Alongside brief descriptions of the objects, it sets out in vivid detail the hardships of life in Tepuna, including King’s impressions of a civil war in The Bay of Islands a full eight years before the First Maori War.

“I wish peace could be restored but such is not likely to be until they have a regular battle if their mode of fighting deserves the name,” writes King. “For though the two parties have exchanged thousands of shot yet they have taken good care to keep wide enough apart so that up to this time not more than six have received mortal wounds.”

New Zealand mission

King was the son of John King, one of three lay missionaries sent on the first mission to New Zealand in 1814 under the direction of Samuel Marsden, the senior Anglican minister in New South Wales.

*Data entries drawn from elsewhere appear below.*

Simulation summary

NbNi₃ (Pm3̄n, #223); MS1; E_form -0.20 eV/atom [experiment: NbNi3 (δ): formation enthalpy -130 kJ/mol]
Ti₂WPd (P4/mmm, #123); N12; E_form -0.32 eV/atom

DFT results

r2SCAN+rVV10//rev-vdW-DF2 run on reaction MoCp2Cl2* + Al(CH3)2* → MoCp2Cl* + Al(CH3)2Cl* on Mo(110) (remark: this method puts whole depositions too far uphill) finished: reaction energy (each species adsorbed separately) = -3.05 eV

In experiments on Nb2N (phase not stated), the formation enthalpy is -253.1 kJ/mol (298 K). Calculations on Nb2N (R-3m) with PBEsol yield a formation energy of -0.87 eV/atom.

Simulation summary

Within PBEsol, MgAl2SeS3 [#8] is found to have a polycrystalline shear wave velocity of 2.811 km s⁻¹ and a Debye temperature from elastic wave velocities of 332.0 K.
AlB2N3 [#156] was studied in HSE06+BSE, where its n at 589 nm including e–h interaction equals 2.206.
Within PBEsol, ordered W1.5Mo0.5CSi [#156] is found to have a lowest zone-center optical phonon frequency (negative if imaginary) of 64.48 1/cm.
Within r2SCAN, Li2AgPS4 [#121] is found to have a cell volume per atom of 19.9 Å³/atom.
Within HSE06, CoAlRuCu [#139] is found to have a computed band gap of 0.00 eV.
Experimentally, GaAl2N3 (alloy, P63mc) has a band gap of 4.87 eV (film, optical transmittance and reflectance). GaAl2N3 [#156] (-2% axial strain in the [0001] direction) was studied in GLLB-SC, where its computed band gap equals 5.04 eV.
Within WC, RbLiHgF6 [#149] (remark: without LO-TO splitting) is found to have a top zone-centre optical mode of 431 1/cm.
Within HISS+SOC, Au2PtIn [#139] is found to have a computed band gap of 0.00 eV.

Calculated properties

At the r2SCAN level, strontium magnesium niobate (Sr3MgNb2O9) (#164) shows a magnetic moment of 0.0 μB per atom.

At the a calculation of effective masses (r²SCAN on HSE06's structure, without spin-orbit coupling) level, CuScTe2 (#186) shows a mean hole mass of 0.381 mₑ, a density-of-states mass of the electrons of 3.339 mₑ, an electron mass in the lightest direction of 0.56 mₑ, an electron mass in the heaviest direction of 3.18 mₑ, an electrons' distance to the next band at their edge of 0.10 eV and a density-of-states mass of the holes of 0.597 mₑ.

According to r2SCAN, LiCaPdH3 (#194) has a density of 3.66 g/cm³, an energy above competing phases of 64 meV/atom and a cohesive energy of 2.97 eV/atom.

According to r²SCAN with spin-orbit coupling, Sr2Ga3SnH3 (P3m1) has a share of the conduction edge's spins on one axis in r2SCAN of 94 %, a spin splitting at the conduction edge in r2SCAN of 1 meV, a spin splitting at the valence edge in r2SCAN of 0.000 meV, a Rashba coefficient of the conduction edge in r2SCAN of 0.12 eV Å and a Rashba coefficient of the valence edge in r2SCAN of 0.01 eV Å.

LiNa2Rh3S6 (R-3) by DFT (r2SCAN) → incompressibility 75 GPa
Cs8K2Cu2O4TeS (I4/mmm) by MACE-MPA-0+D3(BJ) (machine-learned potential) → incompressibility 23 GPa
HfScZn2 (P4/mmm) by SevenNet-l3i5 (machine-learned potential) → incompressibility 96 GPa
Si5Ge4Sn (C2) by PET-MAD-S 1.6 (machine-learned potential) → incompressibility 73 GPa
Hf2N5TiZr2 (I4mm) by PET-OMat-S (machine-learned potential) → incompressibility 246 GPa
Fe3Al5 (P4/mmm) by DFT (PBEsol) → incompressibility 162 GPa
AlAs2Ga2N (Cm) by DFT (PBEsol) → incompressibility 91 GPa
BaSe3Sr3Te (Immm) by DFT (PBEsol) → incompressibility 41 GPa
Au2Ba2GeMg2Si3 (C2) by PET-MAD-S 1.6 (machine-learned potential) → incompressibility 62 GPa
Al6AsGa2N6P (Cm) by SevenNet-l3i5 (machine-learned potential) → incompressibility 121 GPa
NbO4Ti (I41md) by DFT (PBEsol) → incompressibility 230 GPa
CoFe5Ni4 (P4/m) by MEAM (force field) (remark: doubtful: it relaxed to a cell whose proportions differ from the given one's by over 8%) → incompressibility 188 GPa
Fe3Ni4Pt4 (Immm) by SevenNet-0 (machine-learned potential) (remark: doubtful: it relaxed to a cell whose proportions differ from the given one's by over 8%) → incompressibility 159 GPa
Mo2NbSi2V3 (Pmm2) by DFT (PBEsol) → incompressibility 226 GPa
Cd3PbSe4 (I-42m) by MACE-MPA-0 (machine-learned potential) → incompressibility 34 GPa
LaN3NbZr (P21/m) by DFT (PBEsol) → incompressibility 223 GPa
Calculations on La5InS4 (I4/m) with PBEsol yield a formation energy from the elements of -1.8 eV atom⁻¹.

Calculations on SnSiTe2 (Cm) with r2SCAN+rVV10 yield a formation energy from the elements of 0.0 eV atom⁻¹.

Calculations on C15 CuBe₂ with r2SCAN+rVV10 yield a formation energy from the elements of -0.1 eV atom⁻¹.

With r2SCAN, we obtain for BaBeSi (P6₃/mmc) a formation energy from the elements of -0.2 eV atom⁻¹.

Calculations on Rb4ThSe8 (I-4) with r2SCAN+rVV10 yield a formation energy from the elements of -1.2 eV atom⁻¹.

With r2SCAN, we obtain for NbMo₂TcGa₃Al₁₇ (P312) a formation energy from the elements of -0.2 eV atom⁻¹.

With r2SCAN+U, we obtain for Co₄Mn₅O₁₀ (Cc) a formation energy from the elements of -1.6 eV atom⁻¹.

Calculations on V₅B₂S₂ (Cmce) with PBEsol yield a formation energy from the elements of -0.9 eV atom⁻¹.

With r2SCAN, we obtain for Pd5Au2O8 (P-1) a formation energy from the elements of -0.4 eV atom⁻¹.

With r2SCAN+U+rVV10, we obtain for Pb₂Mn₃Se₃Br₄ (C2/m) a formation energy from the elements of -1.0 eV atom⁻¹.

Calculations on YSiTe₃ (R3̄) with r2SCAN+rVV10 yield a formation energy from the elements of -0.9 eV atom⁻¹.

Calculations on PaGe (C2/m) with r2SCAN yield a formation energy from the elements of -0.5 eV atom⁻¹.

With r2SCAN, we obtain for cadmium metavanadate (C2/m) a formation energy from the elements of -2.3 eV atom⁻¹.

With r2SCAN+rVV10, we obtain for KNaSb2Se4 (P2/c) a formation energy from the elements of -0.8 eV atom⁻¹.

Calculations on magnesium germanium arsenide (Pna2₁) with HSE06 yield a formation energy from the elements of -0.3 eV atom⁻¹.

With r2SCAN, we obtain for LiLaMg₂ (Fm3̄m) a formation energy from the elements of 0.0 eV atom⁻¹.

- CaHF in F-43m: r2SCAN0 (remark: doubtful: it includes the strain energy of another functional's geometry) E_mix (ref. CaF₂ and CaH₂, both Fm-3m) 12.45 meV/atom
Calculated properties

defect chalcopyrite cadmium gallium selenide (I-4, tetragonal) | HSE06 | calculated lowest direct bandgap 2.28 eV [measured: smallest direct gap 2.41 eV (optical absorption)]
Li3SrAlO4 (P1) | an estimate of Ce³⁺'s light (PBEsol ΔSCF and a learned potential's force constants) | estimated Stokes shift for trivalent cerium 0.20 eV | estimated PL linewidth of each Ce(III) doublet component at T = 300 K 179 meV
Ni2ErP2 (I4/mmm, tetragonal) | r²SCAN | mean atomic volume 13.7 Å3/atom
YTeO3F (P21/m, monoclinic) | r2SCAN+rVV10 | enthalpy of formation -2.69 eV atom⁻¹
ordered Sc0.5Al0.5N (R-3m, rhombohedral) | r²SCAN | net magnetic moment μ 0.00 μB/atom
ZnCuNb2Ti2(001) surface (Pmma, orthorhombic) | r²SCAN | electron work function 4.50 eV
GaScS3(0001) surface (P-3m1, trigonal) | r2SCAN+rVV10 | surface energy 0.13 J m-2
Co2BeSi (Fm-3m) | PBEsol | mean atomic volume 9.3 Å3/atom
Mo4TcP5 (Amm2) | r²SCAN | density ρ 7.39 g/cm³ | decomposition energy (negative if stable) 21 meV per atom | E_coh per atom 5.24 eV atom⁻¹ | density of states at the Fermi energy 0.36 per eV per atom
Ca2ZrS4 (Cmmm) | r²SCAN | mean atomic volume 25.0 Å3/atom
GaMgCl3 (R-3, rhombohedral) | r2SCAN+rVV10 | density ρ 2.61 g/cm³ | decomposition energy (negative if stable) 99 meV per atom | E_coh per atom 3.37 eV atom⁻¹
GaAs, doped with 10^16.4 cm⁻³ Zn, grown at 600 °C with anion share 0.2 and 10^−1 bar of hydrogen, annealed at 400 °C | VASP (PBEsol with hybrid band edges) (remark: an upper limit) | log10 of the compensating charge density in cm⁻³ 12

C49 HfSi$_2$(001) surface (Cmcm, orthorhombic) (5.5 Å thick) was studied in DFT (PBEsol), where its mean distance to the nearest neighbour equals 2.524 Å, its distance between the film's outermost nuclei equals 3.828 Å and its shortest distance between two atoms equals 2.372 Å.

Within DFT (PBE), Ti$_2$CN(11$\bar{2}$0) surface (R$\bar{3}$m, rhombohedral) (4.5 Å thick) is found to have a mean distance to the nearest neighbour of 2.087 Å, a distance between the film's outermost nuclei of 3.160 Å and a shortest distance between two atoms of 2.046 Å.

Within DFT (PBE), a thin (0001)-oriented layer of Ag (~14 Å thick, outermost Ag replaced by Fe) is found to have a mean distance to the nearest neighbour of 2.816 Å, a height between the outermost atoms of 11.54 Å and a distance from a replaced site to the nearest atom of the rest of the film of 2.758 Å.

ScAlN$_2$(10$\bar{1}$0) surface (R$\bar{3}$m, rhombohedral) (3.5 Å thick) was studied in DFT (LDA), where its mean distance to the nearest neighbour equals 1.935 Å, its distance between the film's outermost nuclei equals 2.279 Å and its shortest distance between two atoms equals 1.864 Å.

Within DFT (PBE), LaCu$_2$Sn$_2$(100) surface (P4/nmm, tetragonal) (4.5 Å thick) is found to have a mean distance to the nearest neighbour of 2.725 Å, a distance between the film's outermost nuclei of 3.135 Å and a shortest distance between two atoms of 2.651 Å.

Within PBE+D3(BJ), a two-dimensional structure of SnO (Pmn2$_1$, orthorhombic) (4 monolayers) is found to have a mean distance to the nearest neighbour of 2.153 Å, a height between the outermost atoms of 19.97 Å and a mean spacing of the layers of 5.759 Å.

Within DFT (PBE), orthorhombic LiInSe$_2$(010) surface (8.6 Å thick) is found to have a mean distance to the nearest neighbour of 2.540 Å, a distance between the film's outermost nuclei of 6.997 Å and a shortest distance between two atoms of 2.466 Å.

Within DFT (PBEsol), a (100) film of TaW (about 8 Å thick, with Ti for the outermost Ta) is found to have a mean distance to the nearest neighbour of 2.663 Å, a height between the outermost atoms of 6.229 Å and a distance from a replaced site to the nearest atom of the rest of the film of 2.699 Å.

Pb$_2$SnSe$_3$(100) surface (I4/mmm, tetragonal) (8.6 Å thick) was studied in DFT (r2SCAN), where its mean distance to the nearest neighbour equals 2.848 Å, its distance between the film's outermost nuclei equals 6.492 Å and its shortest distance between two atoms equals 2.803 Å.

The (10-11) surface of PdNi4 (R-3m) (8.8 Å film) was studied in DFT (PBEsol), where its mean distance to the nearest neighbour equals 2.404 Å, its distance between the film's outermost nuclei equals 7.731 Å and its shortest distance between two atoms equals 2.347 Å.

GaBP$_2$(11$\bar{2}$0) surface (P3m1, trigonal) (3.5 Å thick) was studied in DFT (PBEsol), where its mean distance to the nearest neighbour equals 1.972 Å, its distance between the film's outermost nuclei equals 2.439 Å and its shortest distance between two atoms equals 1.862 Å.

Within DFT (PBEsol), the (110) surface of Al3Sb2P (Cmc21) (12.5 Å film) is found to have a mean distance to the nearest neighbour of 2.445 Å, a distance between the film's outermost nuclei of 10.96 Å and a shortest distance between two atoms of 2.308 Å.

Although the other two missionaries eventually returned to Australia, John King and his wife Hannah stayed in New Zealand to have 12 children. Philip himself became a missionary in Tauranga, later buying land in Te Puna Bay from Maori chiefs on November 6, 1834. The purchase price was recorded as ‘4 Blankets, 2 Iron Pots, 4 lbs. Tobacco, 4 Hoes and 2 doz. Pipes.’

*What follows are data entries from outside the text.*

Q: What does LDA (VWN) give for a thin (001)-oriented layer of Zn₂Rh₄Sr₃ (about 8 Å thick (on the ordered crystal's own axes))?
A: The DOS near E_F (about ±0.2 eV) is 0.987 states/eV per atom.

{"compound": "NbRu2", "space_group": "No. 227", "method": "AM05", "density of states within about 0.2 eV of the Fermi energy [states/eV per atom]": 1.233}
{"compound": "CoFe", "space_group": "R-3m", "method": "PBEsol", "remark": "doubtful", "density of states within about 0.2 eV of the Fermi energy [states/eV per atom]": 1.320, "spin polarization P close to the Fermi level [%]": -27.79}
{"compound": "Ti2Mo2CN3", "space_group": "No. 44", "system": "+6.75% shear, axes [001] and [100]", "method": "PBEsol", "density of states within about 0.2 eV of the Fermi energy [states/eV per atom]": 0.364, "E_strained − E_unstrained [meV per atom]": 25.69, "stress in shear [GPa]": 12.52}
{"compound": "AgCu3Ni2Sn2", "space_group": "No. 6", "system": "(001) plane strained biaxially by +2%", "method": "r²SCAN", "density of states within about 0.2 eV of the Fermi energy [states/eV per atom]": 0.430, "E_strained − E_unstrained [meV per atom]": 7.236, "average in-plane normal stress (+ tensile, − compressive) [GPa]": 3.875}
{"compound": "Pd3Cu3Sb2", "space_group": "No. 25", "system": "constrained to the Ag3Cu3Sb2 lattice", "method": "LDA", "density of states within about 0.2 eV of the Fermi energy [states/eV per atom]": 0.437}
{"compound": "ordered Hg0.5Cd0.5BaO2", "space_group": "No. 123", "method": "RPBE+U", "density of states within about 0.2 eV of the Fermi energy [states/eV per atom]": 0.144}
{"compound": "NbZrO4", "space_group": "No. 115", "system": "(110) plane strained biaxially by -1%", "method": "LAK", "density of states within about 0.2 eV of the Fermi energy [states/eV per atom]": 0.658}
{"compound": "perovskite SrFeO3", "measured": "ordered moment 2.7 μB (cubic perovskite, for Fe, 77 K, stoichiometric, helical order)", "method": "PBE+U", "density of states within about 0.2 eV of the Fermi energy [states/eV per atom]": 0.293, "spin polarization P close to the Fermi level [%]": 1.32, "highest spin moment of any atom [μB]": 3.862}
{"compound": "Pt", "system": "at 15 GPa", "measured": "Pt (Fm-3m) at ambient pressure: melting point 2042 K (CRC Handbook value)", "method": "r²SCAN", "density of states within about 0.2 eV of the Fermi energy [states/eV per atom]": 1.639, "average Fermi velocity [10⁵ m/s]": 4.577, "melting temperature [K]": 2263}
{"compound": "AuCuV2O4", "space_group": "No. 187", "system": "at 15 GPa", "method": "PBE", "density of states within about 0.2 eV of the Fermi energy [states/eV per atom]": 0.550, "spin polarization P close to the Fermi level [%]": 1.77, "highest spin moment of any atom [μB]": 0.391}
{"compound": "Co5Mo3", "space_group": "No. 155", "system": "constrained to the W5Mo3 lattice", "method": "AM05", "remark": "doubtful", "density of states within about 0.2 eV of the Fermi energy [states/eV per atom]": 1.355}
{"compound": "ZnAl", "space_group": "No. 166", "system": "+3% equibiaxial strain in (0001), other strain components zero", "method": "PBE+D3", "density of states within about 0.2 eV of the Fermi energy [states/eV per atom]": 0.313, "average Fermi velocity [10⁵ m/s]": 14.39, "E_strained − E_unstrained [meV per atom]": 15.41, "average in-plane normal stress (+ tensile, − compressive) [GPa]": 4.517}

| Formula | System | Method | Remark | Result |
|---|---|---|---|---|
| amorphous InGaZnO4 quenched at 3 K/ps | O atom (of a hydroxyl; neighbours Ga at 1.94 Å (which has 6 O), Ga at 2.07 Å (5 O), Zn at 2.50 Å (5 O); H at 0.972 Å; 0.97 Å from the defect) at interstitial H (charge -1; as a hydroxyl; nearest metals Ga at 2.4 Å, Ga at 2.5 Å, Zn at 2.5 Å, Ga at 2.6 Å and In at 2.7 Å) | r2SCAN ΔSCF | a learned potential made the glass; metals trap two of the electrons, and in HSE06 such forms are almost never as stable as charge +1; includes a lasting rearrangement of the glass; without the cell's charged background, about 0.2 eV higher per unit of positive charge | E_B(O 1s) − ⟨E_B(O 1s, defect-free film)⟩ 0.99 eV |
| low-cristobalite SiO2 (101) facet carrying trimethylsilyloxy groups at 2.4/nm² and OH at 2.4/nm² | O atom (in N2O; bonded to N, and to Si of the surface) of reacted N2O (turned into CH3N2O (with CH3 from the slab, on Si)), adsorbed at a surface density of 0.61 × 10¹⁴ per cm² | r2SCAN ΔSCF on r2SCAN+rVV10 geometries | not checked against measurements; one of several forms of this termination; other products may be lower | O 1s core-level shift (CLS) from the line of O bound to N in gas-phase N2O -4.37 eV; O 1s initial-state shift vs. N-bound O in N2O(g) -2.19 eV; O 1s final-state shift (screening part only) vs. N-bonded O in N2O(g) -2.18 eV |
VRuO<sub>5</sub> (No. 9); r2SCAN+rVV10; volume: 10 Å³/atom
Mn<sub>3</sub>ZnTe<sub>4</sub> (No. 121); r2SCAN+rVV10; modulus of rigidity (G): 14 GPa; Young's modulus: 38 GPa
CoMoOF5 (P1); r2SCAN+U+rVV10; magnetic moment per atom: 0.0 μ_B/atom
SnPtS<sub>2</sub> (No. 7); r2SCAN+rVV10; formation energy from the elements: -0.5 eV/atom
Zn4InP5 (Pm), no spin; r2SCAN+rVV10; volumetric mass density: 4.46 g/cm^3; cohesive energy E<sub>c</sub>: 2.97 eV/atom
GaHf<sub>6</sub>Sb (No. 200); r²SCAN; bulk elastic modulus: 118 GPa
zinc silicate-III (No. 62); r²SCAN; formation energy from the elements: -2.2 eV/atom [experiment: Zn2SiO4 (R-3): formation enthalpy = -1636.7 kJ/mol, or -2.4233 eV/atom (298 K)]
barium thioaluminate (No. 97); derived from r2SCAN and from the RPA on formation and cohesion (on r2SCAN's orbitals); unsigned error in the DFT E<sub>form</sub> relative to RPA: 0.05 eV/atom
Ge2TeS6 (P2); r2SCAN+rVV10; volumetric mass density: 3.36 g/cm^3; formation energy ΔE<sub>cp</sub> relative to the most competing phases: 57 meV/atom; cohesive energy E<sub>c</sub>: 3.44 eV/atom
SnPbTe<sub>2</sub> (No. 123); AFQMC on cohesion (against r2SCAN+rVV10); auxiliary-field quantum Monte Carlo correction to the cohesive energy: -0.05 eV/atom
anhydrite II (calcium sulfate); r²SCAN; bulk elastic modulus: 69 GPa [experiment: bulk modulus = 54 GPa (anhydrite)]
Bi2PoTe2 (C2/m); r2SCAN+rVV10; volume: 36 Å³/atom
Cu<sub>4</sub>BiO<sub>3</sub> (No. 2); r2SCAN+rVV10; formation energy from the elements: -0.7 eV/atom
Co<sub>4</sub>Na<sub>5</sub>O<sub>9</sub> (No. 12); r2SCAN+U (remark: the magnetic order is undecided); maximum local moment m<sub>max</sub>: 0.74 μB; saturation magnetisation μ_0M_s: 0.07 T; energy advantage of parallel spin alignment over the best alternative arrangement: -1 meV per magnetic atom
AlCdSrF<sub>7</sub> (No. 15); r²SCAN; formation energy from the elements: -3.6 eV/atom
Sc<sub>4</sub>N (No. 217); r²SCAN (remark: the magnetic order is undecided); magnetic moment per atom: 0.1 μ_B/atom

Just three years later he sent his letter and accompanying shipment to James Blea, a cabinetmaker and upholsterer of Swerford, a village near Chipping Norton in Oxfordshire. It eventually ended up with King’s descendants.

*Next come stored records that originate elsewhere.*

First-principles data

We ran r2SCAN+SOC on the neutral Nb vacancy (VNb) (site 3 of 7) in Nb13W3 intermetallic in No. 38 (Nb-rich case, periodic cell with 32 atoms) (remark: doubtful: it includes the strain energy of another functional's geometry) and found that its ΔEf is 3.3 eV.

{"compound": "amorphous Ge46Te24As17Se13", "method": "r2SCAN with HSE06's shift", "remark": "a learned potential made the glass", "index of refraction (n) for 1550 nm light": 4.373}
{"compound": "amorphous Se43Ge37As20", "method": "r2SCAN with HSE06's shift", "remark": "a learned potential made the glass", "index of refraction (n) for 1550 nm light": 3.349}
{"compound": "amorphous Se75Ge11Sb9Si5", "method": "r2SCAN with HSE06's shift", "remark": "a learned potential made the glass", "index of refraction (n) for 1550 nm light": 2.596}
{"compound": "amorphous Te38Se37As25", "method": "r2SCAN with HSE06's shift", "remark": "a learned potential made the glass", "index of refraction (n) for 1550 nm light": 3.599}
{"compound": "amorphous Ge38Te25Se23S14", "method": "r2SCAN with HSE06's shift", "remark": "a learned potential made the glass", "index of refraction (n) for 1550 nm light": 3.379}
{"compound": "amorphous Sb40Te52S8", "method": "r2SCAN with HSE06's shift", "remark": "a learned potential made the glass", "index of refraction (n) for 1550 nm light": 4.809}
{"compound": "amorphous Se92As8", "method": "r2SCAN with HSE06's shift", "remark": "a learned potential made the glass", "index of refraction (n) for 1550 nm light": 2.651}
{"compound": "amorphous Te48Si35Se17", "method": "r2SCAN with HSE06's shift", "remark": "a learned potential made the glass", "index of refraction (n) for 1550 nm light": 2.657}
{"compound": "amorphous Se57As22S21", "method": "r2SCAN with HSE06's shift", "remark": "a learned potential made the glass", "index of refraction (n) for 1550 nm light": 2.613}
{"compound": "amorphous Te59Se35Ge6", "method": "r2SCAN with HSE06's shift", "remark": "a learned potential made the glass", "index of refraction (n) for 1550 nm light": 4.302}
{"compound": "amorphous Se55Ge25In20", "method": "r2SCAN with HSE06's shift", "remark": "a learned potential made the glass", "index of refraction (n) for 1550 nm light": 3.220}
{"compound": "amorphous Se53Sb34As13", "method": "r2SCAN with HSE06's shift", "remark": "a learned potential made the glass", "index of refraction (n) for 1550 nm light": 3.392}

Calculated properties

tetragonal LiAgMnF4 (space group P4122) / PBE+U / net magnetic moment μ: 0.7 μB/atom
trigonal Mo3ReS5Se3 (space group P3m1), (0001) plane strained biaxially by +1.6%, remaining dimensions unchanged / PBE / net magnetic moment μ: 0.0 μB/atom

Computed values

r2SCAN gives a thin (010)-oriented layer of GaFeSc₄ (thickness t ≈ 12 Å (ordered-cell indices), Ti substitution at the outermost Sc sites) a D(E) averaged from about 0.2 eV below to about 0.2 eV above EF of 0.921 states/eV per atom.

From the original list in the letter, Nicholson’s will offer two early 19th century green nephrite hei tiki, one 4in (10cm) high with paua shell eyes, estimated at £4000-6000, the other 5in (12cm) high and estimated at £3000-5000.

The consignment also includes 17 separately lotted Maori fishhooks and lures, a 6in comb or heru mapara (estimate £1000-1500), three green nephrite ear pendants (estimate £2000-3000) and two balls of Maori flax fibre rope of the period, each over 10ft long, (£3000-5000).

In February this year Nicholson’s sold a Maori Putorino bugle flute, estimated at £50-100, for an unexpected £140,000.